2.76 The Tax Office agrees that it will continue to provide its auditors with skilling on business process and activities to improve their capability in this area.

Dot point 2

2.77 The Tax Office agrees with this recommendation and understands that business will at times exercise their rights to correct prior year GST liabilities. The ATO has never seen this as evidence of an attitude of non compliance. However, it must be recognised that the Tax Office is under an obligation to ensure that a taxpayer has a legal right to the claim it is making. The Tax Office rejects any implication that there has been any systemic problem in relation to this issue.

Dot point 3

2.78 The Tax Office agrees with this recommendation and this process which it has already implemented as part of a separate initiative unrelated to this review.

Subsidiary recommendation 5.4

The Inspector-General recommends that tolerance or materiality levels are aligned across both Australian Customs Service and Tax Office administration of GST.

Tax Office response

2.79 The Tax Office agrees with the recommendation to the extent that it will work with the Australian Customs Service (ACS) to achieve this outcome. It notes that the ACS is currently planning a review of the materiality thresholds. It is intended that this review will be conducted jointly with the Tax Office and will take into account the compliance cost to industry of amending import declarations. It is intended that the revised approach will be published in a practice statement.

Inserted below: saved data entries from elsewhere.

1. K2Al2O(NbO4)2 (P-1): ML-HSE06 predicted minimum direct band gap 5.74 eV
2. SrGaAsF₂ (P6₃mc, No. 186): ML-HSE06 predicted minimum direct band gap 2.26 eV
3. KTlBr₄ (I4mm, No. 107): ML-r²SCAN+rVV10 predicted minimum direct band gap 2.00 eV
4. LiMg₃Pd(PO₄)₃ (Cm, No. 8): ML-r²SCAN+rVV10 predicted minimum direct band gap 1.36 eV
5. RbGdTe₂ (R3̄m, No. 166): ML-HSE06 predicted minimum direct band gap 2.40 eV
6. MoSi2O7 (C2): ML-r²SCAN predicted minimum direct band gap 3.27 eV
7. K₃TaSe₃S (R3m, No. 160): ML-HSE06 predicted minimum direct band gap 3.13 eV
8. RbNiFe(NO₄)₂ (P2₁/c, No. 14): ML-HSE06 predicted minimum direct band gap 3.78 eV
9. ZnSn₂Br₆ (Cm, No. 8): ML-HSE06 predicted minimum direct band gap 3.46 eV
10. Fr₃O₄I (P1, No. 1): ML-HSE06 predicted minimum direct band gap 3.83 eV
11. K₇OI₄ (C2/m, No. 12): ML-HSE06 predicted minimum direct band gap 1.44 eV
12. BaMgGeTe4 (I-4): ML-HSE06 predicted minimum direct band gap 1.52 eV
13. Sr₅CaO₆ (Pmc2₁, No. 26): ML-r²SCAN predicted minimum direct band gap 3.86 eV
14. NbCO₄ (P4₂/mnm, No. 136): ML-r²SCAN predicted minimum direct band gap 1.11 eV
15. SrGd₂B₂H₁₄ (P1, No. 1): ML-HSE06 predicted minimum direct band gap 4.17 eV
16. LiGeCl₃ (R3m, No. 160): ML-r²SCAN+rVV10 predicted minimum direct band gap 3.62 eV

Values estimated by a neural network (not first-principles results).

formula	symmetry	functional	result
Al1 Ge4 Se6	No. 1	ML-r²SCAN+rVV10 shifted to the HSE06 gap	static electronic birefringence 0.38
Cs2HfSnS4	Pmn21	ML-r²SCAN + spin-orbit coupling	r2SCAN E_g w/ SOC 2.31 eV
# Properties predicted by machine learning (not simulated directly)

Task: estimate the ML-r²SCAN+rVV10 result for amorphous Hf50Ta32Fe12Zr6 oxide (remark: a learned potential made the glass).
Answer: formation energy -3.34 eV/atom

Q: What does ML-r2SCAN give for tetragonal Ca6Ni2Au (P4bm, no. 100)?
A: The ω_p is 2.50 eV.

Formula & Space group & System & Theory & Remark & Result \\
\hline
Ru2Si contact on Ge(001) & - & - & ML-DFT-r2SCAN & - & interface energy 0.8 J/m² \\
In2S3 & I41/amd & interstitial Li & ML-DFT-HSE06 & further charges may be stable & transition level above valence band (+1/0) 1.9 eV \\
Na8CeO6 & R-3 & - & ML-GW (G₀W₀@r2SCAN) & - & predicted band gap 5.0 eV \\
AgCuMnSiTeSe3 & P1 & neutral vacant Cu site (VCu), at the Cu-rich extreme & ML-r2SCAN+rVV10 & - & formation energy 0.3 eV \\
Zn3WO6 & I-42m & - & ML-r2SCAN+rVV10 & - & formation energy -1.9 eV per atom \\
CsHf2(AsO4)3 & R-3c & - & ML-DFT-r2SCAN & - & electron effective mass 0.5 electron masses \\
Ar(110) grown on BaF2(111) & - & - & ML-r2SCAN+rVV10 with HSE06 band edges & - & valence offset (film less substrate) -2.1 eV \\
Nb2MnAl5(112) surface & P-4m2 & - & ML-r2SCAN+rVV10 & - & work function 4.4 eV \\
hexagonal La(0001)/CuSe2(101) junction & - & - & ML-r2SCAN+rVV10 & this method failed a lab check & work of separation 3.9 J/m² \\
Pt3Sn(111)–corundum-type Al2O3(0001) interface & - & - & ML-r2SCAN+rVV10 with HSE06 band edges & - & electron barrier 5.6 eV \\
RbKSnSi3As6 & C2/c & vacancy-mediated K self-diffusion, ion charge: 2, path: the easiest & ML-r2SCAN+rVV10 on a learned potential's paths & - & migration barrier 0.8 eV \\
TcB3O8 & P-1 & - & ML-DFT-r2SCAN & - & electronic permittivity 3.1 \\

Within ML-r2SCAN+rVV10, As₂₈Se₆₅S₇ glass (remark: a learned potential made the glass) is found to have a bond length averaged over all bonds of 2.392 Å.
PrRuAg₂ [I4/mmm, tetragonal] was studied in ML-r²SCAN, where its spectral width of the indefinite-permittivity range equals 0.000 eV.
InGa₄Ge₂ [Cmmm, orthorhombic] was studied in ML-r²SCAN, where its cohesive energy (E_coh) equals 2.94 eV/atom.
LaScO₃ [Imma, orthorhombic] was studied in ML-r²SCAN, where its stiffness coefficient c12 equals 101 GPa.
Within ML-r2SCAN+U, BaNa14VO16 [Pmmm] is found to have a mean atomic volume of 12.8 Å³ per atom.
a MnF₂(100) [P4₂/mnm]/SiO₂(100) [P4₁2₁2] junction was studied in ML-r2SCAN+rVV10 with HSE06 band edges, where its Ec(MnF₂) - Ec(SiO₂) equals -0.70 eV.
MnBeZn₁₄Ge₁₆As₂₄P₈ [P1, triclinic] was studied in ML-r²SCAN, where its volume magnetization μ0M equals 0.028 T.
SrZn₂V₂O₈ [P3̄, trigonal] was studied in ML-r²SCAN, where its density of states effective mass of holes equals 14.5 m_e.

At the ML-r²SCAN level, tetragonal Eu₄Hf₁₃W₃N₂₄ [P4̄m2] shows an estimated Eg of 0.00 eV.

Estimates, from a fitted model

For each compound: ML-estimated lattice constant c [angstroms]; ML-estimated polycrystalline Young's modulus [gigapascals]; ML-estimated highest phonon frequency ω_max [meV]
Fe3Sc2Si3.5Sn1.5 (P4/mnc): 6.05, 196, 52.0
Dy(RhGe)6 (P6/mmm): 6.12, 212, 38.6
Na2LiBe1.96Ag0.04F7 (P-421m): 7.22, 40.7, 115
La2Co5C3 (P4/mbm): 5.93, 168, 84.0
Rb2Mn3C12O18 (P6/mmm): 8.46, 54, 213
CaCo2AsVO8 (R-3): 10.03, 102, 116
Y2.5Ge2.5Sb3 (P63/mcm): 7.79, 108, 26.8
PrNi2Ge3 (P6/mmm): 6.26, 148, 33.2
PrAgTe2 (P-421m): 5.68, 58, 18.5
Na3K6GaSb4 (P63/mmc): 12.70, 23.3, 29.1
Na4.8Li0.2NiSeO2 (P4/mmm): 9.78, 46.7, 72.9
Ge2Bi2Te4Se (R-3m): 26.39, 53, 21.7
HoOsGa (P6/mmm): 5.63, 152, 31.7
Li3GdFe3As3O15 (P63/m): 9.23, 121, 115
MnNiAs (P-62m): 3.974, 124, 34.3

Learned estimates of DFT results for possibly hypothetical materials (not calculations)

Q: What does ML-r²SCAN give for Bi9Ag4Co6Th6Sr in #3?
A: The predicted band gap is 0.00 eV.

Task: estimate the ML-r2SCAN+rVV10 result for Li3Ba2PaS6 in C2/m.
Answer: predicted band gap 2.14 eV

| crystal | space group | functional | remark | result |
|---|---|---|---|---|
| Ti<sub>3</sub>Sr<sub>3</sub>Ca<sub>2</sub>O<sub>13</sub> | #176 | ML-r2SCAN | - | valence-band hole effective mass 4.7 m₀ |
| NpFr<sub>2</sub>Cl<sub>6</sub> | #118 | ML-r2SCAN+rVV10 | - | modulus of rigidity 7.3 GPa |
| germanium triphosphide (GeP<sub>3</sub>) | #166 | ML-r2SCAN+rVV10, quasi-harmonic to first order | - | α<sub>V</sub>/3 at 300 K (r2SCAN) 10.8 ppm/°C |
| amorphous Co<sub>50</sub>Fe<sub>41</sub>Ta<sub>9</sub> | - | ML-r2SCAN | a learned potential made the glass | formation energy E<sub>f</sub> 0.07 eV atom⁻¹ |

Task: estimate the ML-r2SCAN+rVV10 result for Si₀.₇₇Mg₀.₂₃O₀.₃₆₄N₀.₉₃₇ glass (remark: a learned potential made the glass).
Answer: density 2.92 g/cc

Q: What does ML-r2SCAN+rVV10 give for (Sc₂O₃)₀.₆₂(Al₂O₃)₀.₂₄(Li₂O)₀.₁₄ glass (remark: a learned potential made the glass)?
A: The density is 3.50 g/cc.

Q: What does ML-r2SCAN+rVV10 give for Sb₆Se₂₆S₆₈ glass (remark: a learned potential made the glass)?
A: The density is 2.87 g/cc.

Task: estimate the ML-r2SCAN+rVV10 result for Hf₀.₉₄Al₀.₀₆O₀.₀₆₇N₁.₂₆₉ glass (remark: a learned potential made the glass).
Answer: density 10.24 g/cc

Q: What does ML-r²SCAN give for amorphous Fe85B12Co3 (remark: a learned potential made the glass)?
A: The density is 7.51 g/cc.

Task: estimate the ML-r2SCAN+rVV10 result for (SiO₂)₀.₈₇₆(Nb₂O₅)₀.₀₆₇(P₂O₅)₀.₀₅₆ glass (remark: a learned potential made the glass).
Answer: density 2.48 g/cc

Task: estimate the ML-r2SCAN+rVV10 result for (Al₂O₃)₀.₄₆(SiO₂)₀.₃₈(CaO)₀.₁₆₁ glass (remark: a learned potential made the glass).
Answer: density 2.85 g/cc

Task: estimate the ML-r2SCAN+rVV10 result for amorphous Si91Na9 oxide (remark: a learned potential made the glass).
Answer: density 2.25 g/cc

Task: estimate the ML-r2SCAN+rVV10 result for amorphous In2O3/Ga2O3/Al2O3-doped SnO2 (11.6 mol% In2O3, 5.5 mol% Ga2O3 and 4.9 mol% Al2O3) (remark: a learned potential made the glass).
Answer: density 6.37 g/cc

Task: estimate the ML-r2SCAN+rVV10 result for amorphous Hf71Zr18P11 oxide (remark: a learned potential made the glass).
Answer: density 7.88 g/cc

Q: What does ML-r2SCAN+rVV10 give for (P₂O₅)₀.₆₈₈(La₂O₃)₀.₁₁(SiO₂)₀.₁₆₅(Ta₂O₅)₀.₀₃₇ glass (remark: a learned potential made the glass)?
A: The density is 3.11 g/cc.

Q: What does ML-r2SCAN+rVV10 give for (Al₂O₃)₀.₄₈₈(MgO)₀.₄₂₅(Nb₂O₅)₀.₀₈₇ glass (remark: a learned potential made the glass)?
A: The density is 3.39 g/cc.

Task: estimate the ML-r2SCAN+rVV10 result for (La₂O₃)₀.₄₀₈(ZrO₂)₀.₂₆₈(SrO)₀.₂₅₄(TiO₂)₀.₀₇ glass (remark: a learned potential made the glass).
Answer: density 5.67 g/cc

Task: estimate the ML-r2SCAN+rVV10 result for amorphous As38Sb18In16Te28 (remark: a learned potential made the glass).
Answer: density 5.74 g/cc

Task: estimate the ML-r2SCAN+rVV10 result for amorphous Sr59Zr24Al17 oxynitride with 38% N (remark: a learned potential made the glass).
Answer: density 4.46 g/cc

Q: What does ML-r2SCAN+rVV10 give for (SiO₂)₀.₅₈(ZnO)₀.₄₂ glass (remark: a learned potential made the glass)?
A: The density is 3.28 g/cc.

Q: What does ML-r2SCAN+rVV10 give for (Ga₂O₃)₀.₂₈₅(In₂O₃)₀.₂₅₄(ZnO)₀.₂₇₇(SnO₂)₀.₁₈₅ glass (remark: a learned potential made the glass)?
A: The density is 6.10 g/cc.

Q: What does ML-r²SCAN give for amorphous Fe51B31Hf18 (remark: a learned potential made the glass)?
A: The density is 9.32 g/cc.

Q: What does ML-r2SCAN+rVV10 give for (Ta₂O₅)₀.₅₁₅(TiO₂)₀.₄₈₅ glass (remark: a learned potential made the glass)?
A: The density is 6.63 g/cc.

Task: estimate the ML-r²SCAN result for W₈₅Hf₇Ni₃Si₅ glass (remark: a learned potential made the glass).
Answer: density 16.65 g/cc

Q: What does ML-r2SCAN+rVV10 give for Zr₃₅As₃₄Se₃₁ glass (remark: a learned potential made the glass)?
A: The density is 5.53 g/cc.

Q: What does ML-r2SCAN+rVV10 give for B₀.₅₂Si₀.₃Mg₀.₁₈O₁.₁₃₅N₀.₂₈₄ glass (remark: a learned potential made the glass)?
A: The density is 2.28 g/cc.

Task: estimate the ML-r2SCAN+rVV10 result for Sn₃₆Ge₃₄Sb₃₀ glass (remark: a learned potential made the glass).
Answer: density 6.06 g/cc

Task: estimate the ML-r²SCAN result for amorphous Co52Fe33Zr8Si7 (remark: a learned potential made the glass).
Answer: density 7.93 g/cc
amorphous Ge0.9Sn0.1O2 on GaN / ML-r2SCAN with hybrid band edges (remark: a learned potential made the glass; this method failed a lab check) / electron barrier: 0.43 eV
amorphous Sr0.8Si0.2O1.2 on monolayer MoS2 / ML-r2SCAN with hybrid band edges (remark: a learned potential made the glass; this method failed a lab check) / electron barrier: 3.41 eV
amorphous Hf0.8Ge0.2O2 on GaN / ML-r2SCAN with hybrid band edges (remark: a learned potential made the glass; this method failed a lab check) / electron barrier: 1.86 eV
Tb₀.₆La₀.₄O₁.₅/GaN insulator-semiconductor interface / ML-r2SCAN with hybrid band edges (remark: a learned potential made the glass; this method failed a lab check; 4f levels left out) / electron barrier: 1.49 eV
Al₀.₅Ta₀.₅O₁.₇₁N₀.₁₉/GaAs insulator-semiconductor interface / ML-r2SCAN with hybrid band edges (remark: a learned potential made the glass; this method failed a lab check) / electron barrier: 1.41 eV
Al₀.₆Si₀.₄O₁.₂₄N₀.₃₁/4H-SiC insulator-semiconductor interface / ML-r2SCAN with hybrid band edges (remark: a learned potential made the glass; this method failed a lab check) / electron barrier: 1.45 eV
Ta₀.₈Hf₀.₂O₂.₄/1L MoTe₂ insulator-semiconductor interface / ML-r2SCAN with hybrid band edges (remark: a learned potential made the glass; this method failed a lab check) / electron barrier: 0.64 eV
Mg₀.₇Hf₀.₃O₁.₃/Si insulator-semiconductor interface / ML-r2SCAN with hybrid band edges (remark: a learned potential made the glass; this method failed a lab check) / electron barrier: 1.55 eV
Predictions of a model fitted to DFT for materials that may not exist.

- Ir2MgGa2 (P4/mbm): ML-r2SCAN Poisson's coefficient ν 0.340
- Cu2Ag8In (C2/m): ML-r2SCAN mean imaginary dielectric constant ε₂ due to interband transitions at wavelengths of 800 to 2500 nm 20.7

| Crystal | Symmetry | System | Functional | Remark | Result |
|---|---|---|---|---|---|
| Mg3Ga10Sb2Rh3 | R-3m | - | ML-r2SCAN+rVV10 | - | bulk elastic modulus 87 GPa |
| YScO3/K0.5Na0.5Ta0.25Nb0.75O3 heterojunction, (001) orientation, at the in-plane lattice constant of AgNbO3 | - | - | an ML model of a dielectric-dependent hybrid + spin-orbit coupling | this method failed a lab check | conduction-band offset (K0.5Na0.5Ta0.25Nb0.75O3 minus YScO3) -3.53 eV |
| CoGeOSe | Pca2_1, no. 29 | - | ML-r²SCAN | - | CBM effective mass 4.7 m_0 |
| (21-30)-oriented NaPO3TbH3 surface | P6_3, no. 173 | - | ML-r²SCAN | - | γ_surf 0.54 J/m² |
| Pb3Tc/a-HfSiO4 interface | - | - | ML-r²SCAN | a learned potential made the glass; this method failed a lab check | effective work function 4.23 eV |
| BaBe(AsO4)F | Cc, no. 9 | - | ML-r²SCAN | - | hole mass 8.0 m_0 |
| LaY2ScTe6 | P1, no. 1 | - | ML-r2SCAN+rVV10 | - | CBM effective mass 0.93 m_0 |
| Sr2F3I | P-3m1, no. 164 | at 300 K | ML-r²SCAN | - | κ_lat without phonon-isotope scattering 2.02 W m⁻¹ K⁻¹ |
| Ta in Al at 700 K | - | - | ML-r²SCAN | - | GB segregation free energy -0.31 eV |
| Si (111)–WB2 interface | - | - | ML-r2SCAN with HSE06 band edges | this method failed a lab check | ΦBn 0.59 eV |
| C28H40P2 | P-1 | - | ML-r2SCAN+rVV10 | - | hole mass 7.0 m_0 |
| ZrScO3 | Pnma, no. 62 | - | ML-HSE06, on the structure from r2SCAN+U | - | ε_inf 5.84 |
| TaAg5Te24Pb10 | P1, no. 1 | - | ML-r²SCAN | - | bulk elastic modulus 22.0 GPa |
| tetragonal Y2BiO2 (001) on an orthorhombic YAlO3 (001) substrate, coincidence cell 2 | - | - | ML-r2SCAN+rVV10 with HSE06 band edges | this method failed a lab check | ΦBn 2.93 eV |
| Li3Be6Ga2BO12 | Pnma | - | ML-r²SCAN | - | optical dielectric constant calculated with r2SCAN 2.98 |
| Y7Ta3O18 | P-1 | - | ML-r²SCAN | - | αV/3 at room temperature 7.2 ppm/°C |
| Ti/Ta-doped SiO2 glass (8 cation % Ti and 6 cation % Ta) | - | - | ML-r2SCAN+rVV10 | a learned potential made the glass | mass density 2.60 g/cm^3 |
| Al-Hf-B-O glass (cation ratio Al:Hf:B = 58:28:14) | - | - | ML-r2SCAN+rVV10 | a learned potential made the glass | ΔE_form -3.29 eV atom⁻¹ |
| TiO2 (101) [P4_2/mnm] with an orthorhombic GdAlO3 (100) overlayer, coincidence cell 3 | - | - | ML-r2SCAN+rVV10 | this method failed a lab check | interfacial work of separation 2.28 J/m² |
| cobalt diphosphide | P2_1/c, no. 14 | - | ML-r²SCAN | - | isotropic average of the lattice thermal conductivity tensor at room temperature without isotopic disorder (phonon Boltzmann equation, r2SCAN meta-GGA) 55 W m⁻¹ K⁻¹ |
| Na4BiSc3S8 | R-3m | - | ML-r²SCAN | - | αV/3 at room temperature 17.3 ppm/°C |
| Cs2NaCa2AsBr10 | P6_3/m, no. 176 | - | ML-r2SCAN+rVV10 | - | CBM effective mass 2.32 m_0 |
| Pt5In2 | Ibam | Pt migration by the interstitial mechanism, path: the easiest | ML-r2SCAN on a learned potential's paths | - | barrier height for migration 0.77 eV |
| Fr2ZnSnBi2P2 | P-1 | - | ML-r²SCAN | - | CBM effective mass 0.35 m_0 |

| Formula | Functional | Interface energy per unit area [J/m^2] |
|---|---|---|
| GaP(110) covered by CaPb3 | ML-DFT (r2SCAN) | 0.3 |
| ZnSe(110) covered by Pt2Si | ML-DFT (r2SCAN) | 1.2 |
| CdSe(10-10) covered by Ir | ML-DFT (r2SCAN) | 1.7 |
| GaAs(110) covered by ScGe | ML-DFT (r2SCAN) | -0.3 |
| Si(001) covered by Mg2Y | ML-DFT (r2SCAN) | -0.2 |
| V3Si on AlGaAs2(110) | ML-DFT (r2SCAN) | 1.1 |
| ZnTe(001) covered by ScAu | ML-DFT (r2SCAN) | 0.0 |
| PdSb2 on ZnO(000-1) | ML-DFT (r2SCAN) | 1.3 |
| GaN(10-10) covered by ScSn2 | ML-DFT (r2SCAN) | 0.1 |
| ZnO(000-1) covered by C49-TiSi2 | ML-DFT (r2SCAN) | -1.6 |
| ScIr on Ge(001) | ML-DFT (r2SCAN) | 0.7 |
| Pd2Ga on Si(110), with segregated La | ML-DFT (r2SCAN) | 0.0 |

1 The Tax Office has advised the Inspector-General that the amount of GST penalties initially imposed on large taxpayers were as follows for the last three years: 2004/05: $44 million (this was later reduced to $2 million as the result of a single case being settled); 2005/06: $1 million; 2006/07: $6 million. The amount of GST penalties initially imposed on non–large taxpayers in the last two of these years was: 2005/06: $126 million and 2006/07: $116 million.

2 See, for example, Inspector-General of Taxation, Review of the remission of the General Interest Charge for groups of taxpayers in dispute with the Tax Office, 5 August 2004 at paragraphs 2.27 to 2.29.